= SOURCE PASSAGE =
+---+

So I feel I should post something.

May 17, 2007 16:15

It's been a while since I have. Let's see...

I'm all moved into my summer housing. It's nice to have a room to my self. I am not a sharer, so having the ability to spread my stuff out all over the place and arrange my room the way I want is pretty nice. This room is easily twice the size of my last one, so I've got a pretty sweet deal here for the next three months.

I'm looking forward to Jess's 21st. We went shopping today to find nice things to wear into New York City, but no luck for Jess or I. Kelsey, however, found tons of new clothes. I got a really nice choker, so I'll wear that with my black boots, skirt and red shirt. I will be nice and sexy, and the red shirt will hide my stomach fat quite nicely.

My job doesn't start until the 29th, but I've got a few things lined up between now and then. Hopefully, this job at the Book Cellar will work out. I would love to be paid to sit in a comfy chair and read for a couple nights a week. Which is, essentially, what the job will be.

+---+

= WHAT IS NEEDED =
Using the blog post on summer housing, decide whether each statement below agrees with it. Please reply yes or no for each one and quote the exact words that decide it.
(a) The writer's new room is smaller than the previous one.
(b) Kelsey found clothes on the shopping trip.
(c) The writer's job begins on the 29th.

+---+

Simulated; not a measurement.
{"formula": "La3BiS6", "space_group": "R-3", "property": "relaxed structure and formation energy", "method": {"name": "r²SCAN+rVV10", "program": "dft", "known_error": "On compounds with a large volume per atom in our tests, it missed measured formation enthalpies by 0.06 eV per atom and volumes by 1.7% on average. Its competing phases and elements may have used any of our builds. Put on one zero, their energies agreed within 0.13 meV per atom in nine of ten, but about one magnetic run in fifty ended in another state."}, "notes": ["A learned potential took the relaxation's first steps, and DFT finished it. No distortion of lower symmetry was looked for, except any that an order of spins or orbitals brings, so the crystal may be unstable against one.", "The values with spin–orbit coupling rest on a further run, with no atom moved. All the others leave it out. In our tests on four compounds of Pb, formation energies lay 0.12 eV per atom below measured enthalpies on average without the coupling, and 0.03 below with it.", "The hull is built from a list of measured and predicted phases of these elements, in the same method. Most of those were relaxed by a learned potential and then loosely by DFT, which in a few left the potential's cell as it was.", "Without spin–orbit coupling, which lowers free atoms of Tl, Pb, Bi and Po, the cohesive energy is too high.", "A label such as Bi1 counts that element's sites, in the structure's order.", "The formation energy is relative to double hcp La, rhombohedral Bi and orthorhombic S₈.", "Our list of phases has no other structure of this formula, so none was compared.", "Without spin–orbit coupling, the gap in r²SCAN+rVV10 of a compound of Pb, Bi or Po can be far wider than the real one, as it is in PbTe and Bi₂Te₃.", "With spin–orbit coupling a gap in r²SCAN+rVV10 is usually too narrow, so it needn't be nearer the real one than the gap without."], "structure": {"cell": {"a": 11.995, "c": 14.15}, "sites": [["La", "18f", 0.0471, 0.2689, 0.2036], ["Bi", "3a", 0, 0, 0], ["Bi", "3b", 0, 0, 0.5], ["S", "18f", 0.0222, 0.2124, 0.4009], ["S", "18f", 0.031, 0.1912, 0.876]], "relaxed_in": "r²SCAN+rVV10", "before_relaxation": {"source": "a calculated one from the Alexandria database", "space_group": "R-3", "cell": {"a": 12.055, "c": 14.245}, "sites": [["La", "18f", 0.0464, 0.2685, 0.2041], ["Bi", "3a", 0, 0, 0], ["Bi", "3b", 0, 0, 0.5], ["S", "18f", 0.024, 0.2149, 0.4018], ["S", "18f", 0.0306, 0.1907, 0.8745]]}}, "values": {"formation_energy_eV_per_atom": -1.945, "energy_above_hull_meV_per_atom": 78, "cohesive_energy_eV_per_atom": 5.31, "band_gap_eV": 2.59, "gap_is_direct": false, "least_direct_gap_eV": 2.71, "density_g_per_cm3": 4.62, "volume_Å3_per_atom": 29.39, "magnetic_order": "none", "formation_energy_with_spin_orbit_eV_per_atom": -1.908, "band_gap_with_spin_orbit_eV": 1.96, "least_direct_gap_with_spin_orbit_eV": 2.12, "dimensions_of_bonding": 3, "is_polar": false, "nearest_neighbours_Å": {"Bi–S": 2.76, "La–S": 2.85}, "neighbours": {"La": "6 S at 2.85 to 2.95 Å", "Bi1": "6 S at 2.76 Å [BiS₆ octahedron, angles 84 to 96°]", "Bi2": "6 S at 2.80 Å [BiS₆ octahedron, angles 83 to 97°]", "S1": "1 Bi at 2.80 Å and 3 La (1 at 2.85, 1 at 2.91 and 1 at 2.95 Å)", "S2": "1 Bi at 2.76 Å and 3 La (1 at 2.86, 1 at 2.87 and 1 at 2.92 Å)"}, "lowest_mixture_of_other_formulas": [{"formula": "La2S3", "space_group": "Pnma", "share_of_atoms": 0.5, "formation_energy_eV_per_atom": -2.538, "structure_is_from": "the Materials Project"}, {"formula": "LaBiS3", "space_group": "P2_1/m", "share_of_atoms": 0.5, "formation_energy_eV_per_atom": -1.506, "structure_is_by_analogy": true}], "energy_above_that_mixture_meV_per_atom": 78}, "notes_on_the_results": {"notes": ["Through its 6 S, La shares edges with 4 La and 2 Bi, and corners with 4 La (La–S–La 126 to 127°) and 2 Bi. Through its 6 S, each Bi shares edges with 6 La, and corners with 6 La.", "The relaxed crystal is itself among the listed phases, one from Alexandria.", "No moments survive from a start with parallel spins.", "The band gap is indirect, from the zone-boundary point k = (0.5, 0.5, 0) to Γ. The least direct gap lies at the zone-boundary point k = (0.5, 0.5, 0). Here k is in the reciprocal axes of the conventional cell."]}, "run_times": {"relaxation_and_ground_state": ["The learned potential PET-MAD, first guess at the structure, which DFT may not use (20 atoms): 8 s on 4 vCPUs (AMD EPYC).", "r²SCAN+rVV10 single point, 2 runs (20 atoms): 10 s (81 k-points) and 11 s (3×3×3 k-mesh, spin-polarised) on 16 vCPUs (AMD EPYC).", "r²SCAN+rVV10 single point (20 atoms, 3×3×3 k-mesh): 14 s on 4 vCPUs (AMD EPYC).", "r²SCAN+rVV10 relaxation (20 atoms, 3×3×3 k-mesh, 5 steps): 11 s on 16 vCPUs (AMD EPYC).", "r²SCAN+rVV10 single point with band energies, 2 runs (20 atoms, 3×3×3 k-mesh): 11 s (bands at 12 k-points) and 12 s (bands at 35 k-points) on 16 vCPUs (AMD EPYC).", "r²SCAN+rVV10+SOC single point with band energies, 2 runs (20 atoms, 3×3×3 k-mesh): 24 s (bands at 10 k-points) and 25 s (with a search for the band edges over many further k-points) on 16 vCPUs (AMD EPYC).", "Together these used 29 vCPU-minutes."]}}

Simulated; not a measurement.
{"formula": "CdGa2S4", "space_group": "I-4", "property": "relaxed structure and formation energy", "method": {"name": "r²SCAN", "program": "dft", "known_error": "On compounds other than oxides and halides in our tests, it missed measured formation enthalpies by 0.06 eV per atom and volumes by 1.6% on average. Its competing phases and elements may have used any of our builds. Put on one zero, their energies agreed within 0.13 meV per atom in nine of ten, but about one magnetic run in fifty ended in another state."}, "notes": ["A learned potential took the relaxation's first steps, and DFT finished it. No distortion of lower symmetry was looked for, except any that an order of spins or orbitals brings, so the crystal may be unstable against one.", "The hull is built from a list of measured and predicted phases of these elements, in the same method. Most of those were relaxed by a learned potential and then loosely by DFT, which in a few left the potential's cell as it was.", "A label such as Ga1 counts that element's sites, in the structure's order.", "The formation energy is relative to hcp Cd, α-Ga and orthorhombic S₈.", "The gap in r²SCAN is typically 20 to 30% too narrow, by our tests."], "values": {"formation_energy_eV_per_atom": -0.846, "energy_above_hull_meV_per_atom": 0, "cohesive_energy_eV_per_atom": 3.5, "band_gap_eV": 2.73, "gap_is_direct": true, "least_direct_gap_eV": 2.73, "density_g_per_cm3": 3.95, "volume_Å3_per_atom": 22.84, "magnetic_order": "none", "dimensions_of_bonding": 3, "is_polar": false, "nearest_neighbours_Å": {"Ga–S": 2.28, "Cd–S": 2.54}, "neighbours": {"Cd": "4 S at 2.54 Å [CdS₄ tetrahedron, angles 107 to 114°]", "Ga1": "4 S at 2.29 Å [GaS₄ tetrahedron]", "Ga2": "4 S at 2.28 Å [GaS₄ tetrahedron, angles 105 to 118°]", "S": "2 Ga at 2.28 and 2.29 Å (112° apart) and 1 Cd at 2.54 Å"}, "shortest_distances_of_other_pairs_Å": {"Cd–Ga": 3.79, "Ga–Ga": 3.79}, "lowest_mixture_of_other_formulas": [{"formula": "CdGa6S10", "space_group": "C2", "share_of_atoms": 0.809, "formation_energy_eV_per_atom": -0.817, "structure_is_by_analogy": true}, {"formula": "CdS", "space_group": "P6_3mc", "share_of_atoms": 0.191, "formation_energy_eV_per_atom": -0.81, "structure_is_from": "the Materials Project"}], "energy_above_that_mixture_meV_per_atom": -30}, "measured": ["Measured at an unlisted temperature: a = 5.576 Å and c = 10.074 Å (Hahn et al., Zeitschrift für anorganische und allgemeine Chemie 279, 241, 1955; COD 1537372). The relaxed volume is 2.1% larger. In the measured cell, the relaxed fractional coordinates put every atom within 0.09 Å of its measured place.", "The measured band gap is 3.44 eV, the lowest of reported values up to 3.58 eV, at 300 K, taken here to be of the form with space group I-4 (quoted by Venger et al., 2002).", "The measured pressure of the first change of structure is 19 GPa, to a defect NaCl type, at room temperature, by x-ray diffraction, on a powder (Errandonea et al., arXiv:0809.4620, 2008).", "The measured highest Raman-active phonon that isn't an LO mode is 363 cm⁻¹, at room temperature, by Raman scattering, on a single crystal (Gallego-Parra et al., Journal of Applied Physics, 2019).", "A measured gap includes the effects of vibrations and of spin–orbit coupling, which usually narrow it, and an optical one is lower again by the exciton's binding. Where the gap is indirect, a value that isn't said to be direct or indirect may be the lowest direct gap.", "Measured: band gap 3.44 eV (single crystal, photoelectric measurements).", "Measured: band gap 3.44 eV.", "Measured: band gap 3.44 eV (298 K, direct; nature of gap disputed, absorption).", "Measured: density 3.97 g/cm³ (tetragonal chalcopyrite type, directly measured).", "Measured: density 4.03 g/cm³ (defect chalcopyrite).", "Measured: smallest direct gap 3.25 eV (thiogallate, 300 K, forbidden transition, optical).", "Measured: volume 22.37 Å³/atom (diffraction)."], "structure": {"cell": {"a": 5.6, "c": 10.198}, "sites": [["Cd", "2a", 0, 0, 0], ["Ga", "2b", 0, 0, 0.5], ["Ga", "2c", 0, 0.5, 0.25], ["S", "8g", 0.2332, 0.2271, 0.6354]], "relaxed_in": "r²SCAN", "before_relaxation": {"source": "a measured one from the Crystallography Open Database", "space_group": "I-4", "cell": {"a": 5.576, "c": 10.074}, "sites": [["Cd", "2a", 0, 0, 0], ["Ga", "2b", 0, 0, 0.5], ["Ga", "2c", 0, 0.5, 0.25], ["S", "8g", 0.23, 0.24, 0.64]]}}, "notes_on_the_results": {"notes": ["Through its 4 S, Cd shares corners with 8 Ga. Through its 4 S, each Ga shares corners with 4 Cd and 4 Ga (Ga–S–Ga 112°).", "Learned potentials relaxed some other structures of this formula and put them higher, and DFT didn't calculate them, so one may still be lower. The nearest are in space groups P-42m and Fd-3m, and are estimated to lie about 25 and 125 meV per atom higher.", "The relaxed crystal is itself among the listed phases, one from the Materials Project, and the Materials Project or the COD lists a sample in its space group.", "No moments survive from a start with parallel spins.", "The band gap is direct, at Γ."]}, "run_times": {"relaxation_and_ground_state": ["r²SCAN single point, 2 runs (7 atoms): 6 s (245 k-points) and 17 s (4×4×4 k-mesh, spin-polarised) on 4 vCPUs.", "r²SCAN relaxation (7 atoms, 4×4×4 k-mesh, 4 steps): 9 s on 4 vCPUs (Intel Xeon).", "r²SCAN single point with band energies, 2 runs (7 atoms, 4×4×4 k-mesh): 8 s (bands at 18 k-points) and 16 s (bands at 80 k-points) on 4 vCPUs (Intel Xeon).", "Together these used 3.7 vCPU-minutes."]}}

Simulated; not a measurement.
{"formula": "TlBiTe2", "space_group": "R-3m", "property": "relaxed structure and formation energy", "method": {"name": "r²SCAN+rVV10", "program": "dft", "known_error": "On compounds with a large volume per atom in our tests, it missed measured formation enthalpies by 0.06 eV per atom and volumes by 1.7% on average. Its competing phases and elements may have used any of our builds. Put on one zero, their energies agreed within 0.13 meV per atom in nine of ten, but about one magnetic run in fifty ended in another state."}, "notes": ["A learned potential took the relaxation's first steps, and DFT finished it. No distortion of lower symmetry was looked for, except any that an order of spins or orbitals brings, so the crystal may be unstable against one.", "The hull is built from a list of measured and predicted phases of these elements, in the same method. Most of those were relaxed by a learned potential and then loosely by DFT, which in a few left the potential's cell as it was.", "Without spin–orbit coupling, which lowers free atoms of Tl, Pb, Bi and Po, the cohesive energy is too high.", "The formation energy is relative to hcp Tl, rhombohedral Bi and trigonal Te.", "Without spin–orbit coupling, the gap in r²SCAN+rVV10 of a compound of Pb, Bi or Po can be far wider than the real one, as it is in PbTe and Bi₂Te₃.", "With spin–orbit coupling a gap in r²SCAN+rVV10 is usually too narrow, so it needn't be nearer the real one than the gap without."], "caution": "Some of these results are doubtful; see the notes after them.", "values": {"formation_energy_eV_per_atom": -0.345, "energy_above_hull_meV_per_atom": 0, "cohesive_energy_eV_per_atom": 2.82, "band_gap_eV": 0.55, "gap_is_direct": true, "least_direct_gap_eV": 0.55, "density_g_per_cm3": 8.0, "volume_Å3_per_atom": 34.69, "magnetic_order": "none", "formation_energy_with_spin_orbit_eV_per_atom": -0.262, "band_gap_with_spin_orbit_eV": 0.0, "states_at_fermi_level_with_spin_orbit_per_eV_per_atom": 0.002, "dimensions_of_bonding": 3, "is_polar": false, "nearest_neighbours_Å": {"Bi–Te": 3.15, "Tl–Te": 3.38}, "neighbours": {"Tl": "6 Te at 3.38 Å [TlTe₆ octahedron, angles 84 to 96°]", "Bi": "6 Te at 3.15 Å [BiTe₆ octahedron]", "Te": "3 Bi at 3.15 Å and 3 Tl at 3.38 Å"}, "lowest_mixture_of_other_formulas": [{"formula": "Bi2Te3", "space_group": "R-3m", "share_of_atoms": 0.556, "formation_energy_eV_per_atom": -0.268, "structure_is_from": "the Materials Project"}, {"formula": "Tl9BiTe6", "space_group": "I4/m", "share_of_atoms": 0.444, "formation_energy_eV_per_atom": -0.361, "structure_is_from": "the Materials Project"}], "energy_above_that_mixture_meV_per_atom": -36}, "measured": ["Measured at an unlisted temperature: a = 4.527 Å and c = 23.118 Å (Hockings and White, Acta Crystallographica 14, 328, 1961; COD 2310403). The relaxed volume is 1.4% larger. Only the cell is compared, since that entry's coordinates are uncertain.", "The measured topological class is that of a strong topological insulator, with a negative indirect gap, by angle-resolved photoemission, on a single crystal (Chen et al., arXiv:1006.3843, 2010).", "Measured: density 8.06 g/cm³.", "Measured: density 8.06 g/cm³ (rhombohedral, experimental density)."], "structure": {"cell": {"a": 4.522, "c": 23.504}, "sites": [["Tl", "3a", 0, 0, 0], ["Bi", "3b", 0, 0, 0.5], ["Te", "6c", 0, 0, 0.242]], "relaxed_in": "r²SCAN+rVV10", "before_relaxation": {"source": "a calculated one from the Materials Project", "space_group": "R-3m", "cell": {"a": 4.553, "c": 23.891}, "sites": [["Tl", "3a", 0, 0, 0], ["Bi", "3b", 0, 0, 0.5], ["Te", "6c", 0, 0, 0.2407]]}}, "notes_on_the_results": {"notes": ["The values with spin–orbit coupling rest on a further run, with no atom moved. All the others leave it out. In our tests on four compounds of Pb, formation energies lay 0.12 eV per atom below measured enthalpies on average without the coupling, and 0.03 below with it. The states at the Fermi level that it has with the coupling are averaged over about 0.1 eV, and the mesh of k-points doesn't resolve so few.", "With a gap as narrow as this crystal's, r²SCAN+rVV10 can put the wrong valley lowest, as it does in Ge.", "Through its 6 Te, Tl shares edges with 6 Tl and 6 Bi, and corners with 6 Bi. Through its 6 Te, Bi shares edges with 6 Tl and 6 Bi, and corners with 6 Tl.", "Learned potentials relaxed some other structures of this formula and put them higher, and DFT didn't calculate them. The nearest is in space group P4/mmm, and is estimated to lie about 135 meV per atom higher.", "The relaxed crystal is itself among the listed phases, one from the Materials Project, and the Materials Project or the COD lists a sample in its space group.", "No moments survive from a start with parallel spins.", "The band gap is direct, at Γ.", "With spin–orbit coupling any gap is at most 0.05 eV."]}, "run_times": {"relaxation_and_ground_state": ["r²SCAN+rVV10 single point, 2 runs (4 atoms): 5 s (64 k-points, spin-polarised) and 6 s (108 k-points) on 4 vCPUs.", "r²SCAN+rVV10 relaxation, 2 runs (4 atoms): 8 s (196 k-points, 6 steps) and 8 s (256 k-points, 3 steps) on 4 vCPUs (AMD EPYC 9R45).", "r²SCAN+rVV10 single point with band energies, 3 runs (4 atoms, 196 k-points): from 9 s (bands at 98 k-points) to 15 s (bands at 11 k-points) on 4 vCPUs, summing to 38 s.", "r²SCAN+rVV10+SOC single point with band energies, 2 runs (4 atoms, 108 k-points): 11 s (bands at 8 k-points) and 19 s (with a search for the band edges over many further k-points) on 4 vCPUs (Intel Xeon 6975P-C).", "r²SCAN+rVV10+SOC single point with density of states (4 atoms, 1,323 k-points): 42 s on 16 vCPUs (AMD EPYC).", "Together these used 18 vCPU-minutes."]}}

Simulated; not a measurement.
{"material": "amorphous Al₆₅Na₃₅ oxide", "nominal_atomic_percent": {"Al": 30.23, "Na": 16.28, "O": 53.49}, "how_its_cells_were_made": "The learned potential PET-MAD-S 1.6 cooled 6 melts of about 100 atoms (starting temperature 3400 to 3700 K) at 75 to 81 K/ps, with its pressure corrected to DFT's, to 45% of their starting temperature, and then to 300 K in a few ps. VASP, in r²SCAN+rVV10 without spin, then relaxed each glass's atoms and volume at 0 K. Springs kept the hot anions from pairing. So fast a quench leaves more disorder than a real glass has, and the composition may really crystallise or unmix.", "cell": "Number 4 of 6. One cell's values scatter about the glass's.", "atoms_in_the_cell": {"Al": 30, "Na": 16, "O": 53}, "structure": {"method": "A learned potential's quench, last relaxed in r²SCAN+rVV10 by our DFT code.", "cubic_cell_side_angstrom": 10.803, "positions_angstrom": {"Al": [[10.74, 9.77, 6.48], [8.75, 4.99, 8.38], [8.87, 10.51, 8.26], [4.86, 9.78, 0.95], [10.13, 5.14, 0.67], [10.75, 0.59, 3.47], [0.73, 3.31, 4.56], [6.53, 2.74, 4.78], [5.3, 7.58, 6.75], [2.08, 5.09, 3.38], [5.97, 0.74, 3.02], [0.95, 0.01, 9.37], [1.62, 2.81, 10.68], [6.33, 9.33, 8.9], [5.42, 10.51, 5.81], [1.56, 7.18, 1.0], [1.17, 10.1, 1.47], [5.79, 3.85, 9.36], [7.54, 5.08, 0.6], [6.38, 7.32, 2.0], [2.87, 1.88, 2.52], [2.88, 9.24, 10.19], [8.25, 7.72, 6.96], [3.29, 4.52, 8.4], [6.04, 4.43, 6.63], [6.98, 8.7, 4.35], [4.94, 5.52, 4.44], [2.91, 9.38, 7.2], [0.94, 3.82, 7.66], [6.54, 1.36, 7.71]], "Na": [[1.65, 6.54, 5.9], [9.97, 8.35, 3.06], [8.81, 7.53, 10.14], [9.57, 2.51, 9.76], [0.91, 7.02, 8.88], [5.21, 1.91, 0.42], [4.81, 6.98, 10.05], [8.91, 2.82, 2.39], [3.63, 1.48, 8.18], [9.37, 2.41, 6.29], [3.56, 2.52, 5.47], [8.28, 5.56, 4.12], [3.4, 7.66, 3.04], [2.4, 10.11, 4.34], [4.2, 4.7, 1.13], [8.18, 10.07, 1.16]], "O": [[5.94, 1.54, 6.02], [3.65, 10.59, 6.14], [8.02, 7.61, 5.26], [10.04, 3.87, 7.98], [6.53, 10.45, 4.31], [6.99, 4.58, 8.21], [10.8, 10.38, 4.89], [3.15, 10.25, 0.83], [7.02, 2.11, 3.27], [5.46, 8.65, 5.38], [4.52, 3.82, 7.36], [8.26, 1.29, 7.96], [7.6, 8.35, 2.74], [0.7, 1.38, 10.32], [0.94, 9.54, 10.55], [10.22, 10.49, 2.06], [3.03, 2.58, 0.92], [3.25, 5.92, 4.39], [10.32, 2.21, 3.97], [2.64, 7.54, 10.44], [1.17, 2.9, 6.2], [6.08, 0.12, 1.39], [6.86, 6.68, 0.45], [6.04, 10.44, 7.57], [1.61, 0.64, 2.72], [2.13, 3.18, 8.96], [5.69, 2.1, 9.02], [5.2, 3.85, 4.77], [0.34, 3.79, 0.51], [8.79, 4.98, 1.86], [4.37, 4.87, 9.71], [10.77, 6.73, 0.42], [10.65, 10.78, 8.02], [5.89, 6.06, 3.11], [9.18, 6.6, 7.87], [5.59, 6.03, 6.04], [4.29, 1.2, 3.28], [0.55, 5.04, 4.26], [1.34, 8.76, 6.67], [8.85, 5.01, 10.15], [1.89, 5.32, 7.7], [2.26, 3.26, 3.54], [6.44, 3.81, 0.22], [3.88, 8.0, 7.6], [7.96, 9.71, 9.54], [9.08, 9.29, 6.99], [7.53, 3.78, 5.77], [6.67, 7.87, 7.89], [2.56, 10.28, 8.72], [4.98, 8.32, 1.83], [4.97, 9.3, 10.01], [2.3, 5.83, 1.85], [1.44, 8.5, 2.23]]}}, "density": {"method": "The volume that VASP's r²SCAN+rVV10 gave after the learned potential's quench.", "known_error": "It was 4% from the measured density (root mean square) in 45 oxide glasses and dense films.", "g_per_cm3": 2.67}, "thermal_conductivity": {"method": "Calculated by the harmonic theory of Allen and Feldman, in r²SCAN+rVV10 without spin, by our plane-wave PAW DFT code. That relaxed the cell's atoms again at its volume, to 0.003 eV/Å, and found its force constants by perturbation theory, at 500 eV and Γ. They were interpolated to 4×4×4 wavevectors, with the long-ranged forces of the Born charges. A mode's diffusivity sums its couplings to the others by the heat flux, and we gave that sum's delta function a Gaussian's standard deviation of 1.3 meV, which is four spacings of the lower half of the modes. The modes have Bose–Einstein statistics, and the structure is frozen at every temperature. Anharmonicity, the long free paths of sound waves, any electrons' heat and a film's interfaces are left out.", "known_error": "It usually reads low, and it failed its check on films. For about 55 bulk oxide glasses at room temperature, it gave a median 0.8 of the measured value, and 0.65 to 1.1 for eight in ten. About a quarter of those were measured as diffusivities, which we multiplied by our own heat capacities. For 19 oxide and nitride films the median was 0.8 too, but that range was 0.5 to 1.6, and it predicted the changes between one laboratory's films no better than assuming none. In–Zn and In–Ga–Zn oxides read 0.45 to 0.75, and no oxide of Hf or Zr could be checked. Other temperatures are nearly unchecked, and the cold values can be much lower still, as Si₃N₄'s was at 100 K.", "at_300_k_w_per_m_k": 1.05, "along_x_y_and_z_at_300_k_w_per_m_k": [1.04, 1.02, 1.09], "by_temperature_w_per_m_k": {"100 K": 0.503, "150 K": 0.718, "200 K": 0.867, "250 K": 0.974, "300 K": 1.05, "400 K": 1.15, "500 K": 1.21, "600 K": 1.24}}, "dielectric_response": {"method": "Perturbation theory in r²SCAN+rVV10 by our DFT code, on a shifted 2×2×2 mesh, with the ions' part from the harmonic modes at Γ. One soft mode can dominate that part in a cell.", "known_error": "These weren't themselves checked against measurements. In 356 oxide cells both constants were a median 2% above those of a method in VASP, whose static constant erred by about 25% against measured oxides. That one was 1.6 to 1.8 times too high for five of nine films with much La or Zr, and only 0.4 to 0.6 of the four highest measured constants, those of Nb₂O₅, SrTa₂O₆, LaLuO₃ and a bismuth borate.", "electronic_dielectric_constant": 2.5, "static_dielectric_constant": 8.06, "mean_born_charges_e": {"Al": 2.47, "Na": 1.07, "O": -1.72}}, "run_times": ["r²SCAN+rVV10 relaxation, perturbation theory with a field and Allen–Feldman sums in our DFT code (99 atoms): 376 s on 16 vCPUs (AMD EPYC)."]}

+---+

= TASK OUTPUT =
(a) No: "This room is easily twice the size of my last one"
(b) Yes: "Kelsey, however, found tons of new clothes."
(c) Yes: "My job doesn't start until the 29th"